The problem is, as more and more people are made unemployed or fall into poverty despite having jobs
You know, it's been hotter every month for the past 6 months - OMG it's the global warming, it will be 300 degrees in a decade! Either that or the seasons are cyclic, sort of like the economy. One of those.
The only serious economic issue we face is public debt. Life always seems better when you're living beyond you're means. Your standard of living is certainly higher while your running up credit card debt like crazy. The Boomers did that with the nation as a whole - running up the national debt like crazy (which did improve everyone's standard of living for a while, thus the misleading impression that they had it better). We'll be generations paying that binge off, with an appropriately lower standard of living to show for it. The US national debt is $150k per taxpayer now. That's going to be a drag on everything, and might well blow up. But that's the flaw in democracy, not capitalism.

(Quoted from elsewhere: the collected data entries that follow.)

Computed values

When the (11-20) face of hexagonal GaAuSc (P6<sub>3</sub>/mmc) (4.4 Å slab) is calculated with r2SCAN+SOC (remark: doubtful: it includes the strain energy of another functional's geometry), the specific surface energy is 1.4 J m⁻².

We ran DFT-r2SCAN on a slab model of the (010) surface of InTi<sub>4</sub> (~8 Å thick ({001} of the parent tetragonal lattice), outermost In replaced by Al) and found that its magnetic moment per atom is 0.6 Bohr magnetons per atom.

When tetragonal RhFeSe<sub>2</sub> (P-4m2) is calculated with DFT (LDA), the density of states within about 0.2 eV of the Fermi energy is 0.441 states/eV per atom and the mean Fermi velocity ⟨v<sub>F</sub>⟩ is 4.006 10⁵ m/s.

When W3MoSe2Te6 (P3m1) is calculated with r2SCAN+rVV10, the lattice parameter a is 3.480 Å and the cell parameter along the c axis is 28.00 Å.

When the neutral Sc<sub>Zn</sub> defect in cubic ZnPdCoSc (F-43m) (cell size N<sub>atoms</sub> = 32) is calculated with DFT-r2SCAN, the density of states within about 0.4 eV of the Fermi energy is 0.500 states/eV per atom.

We ran DFT-r2SCAN on the neutral B<sub>i</sub> defect in rhombohedral CoV<sub>3</sub>Hf<sub>2</sub> (R-3m) (cell size N<sub>atoms</sub> = 24) and found that its largest displacement of a host atom is 0.537 Å.

We ran BLYP on the (111) surface of Tl2ReCl6 (Fm-3m) (16.9 Å film) (remark: not the ground state) and found that its magnetic moment per atom is 0.3 Bohr magnetons per atom.

When triclinic NbTa<sub>2</sub>Hf<sub>3</sub>C<sub>6</sub> (P-1) is calculated with DFT-r2SCAN, the lattice parameter a is 3.211 Å, the unit-cell parameter b is 5.580 Å and the cell parameter along the c axis is 8.498 Å.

"end products" will be electricity and ink-equivalent.
End products are what we use in daily life - doesn't matter where they're made. I expect some small measure of in-home "manufacturing", growing gradually over time. The feedstock for that will still be raw materials, however, despite being shipped to the end user.
The current revolution is in automating everything automatable, sending manufacturing jobs (and mindless clerical paper-shuffling jobs, and mindless service jobs) the way of farming jobs. Just like every previous technological step forward, it will be a good thing in the long run.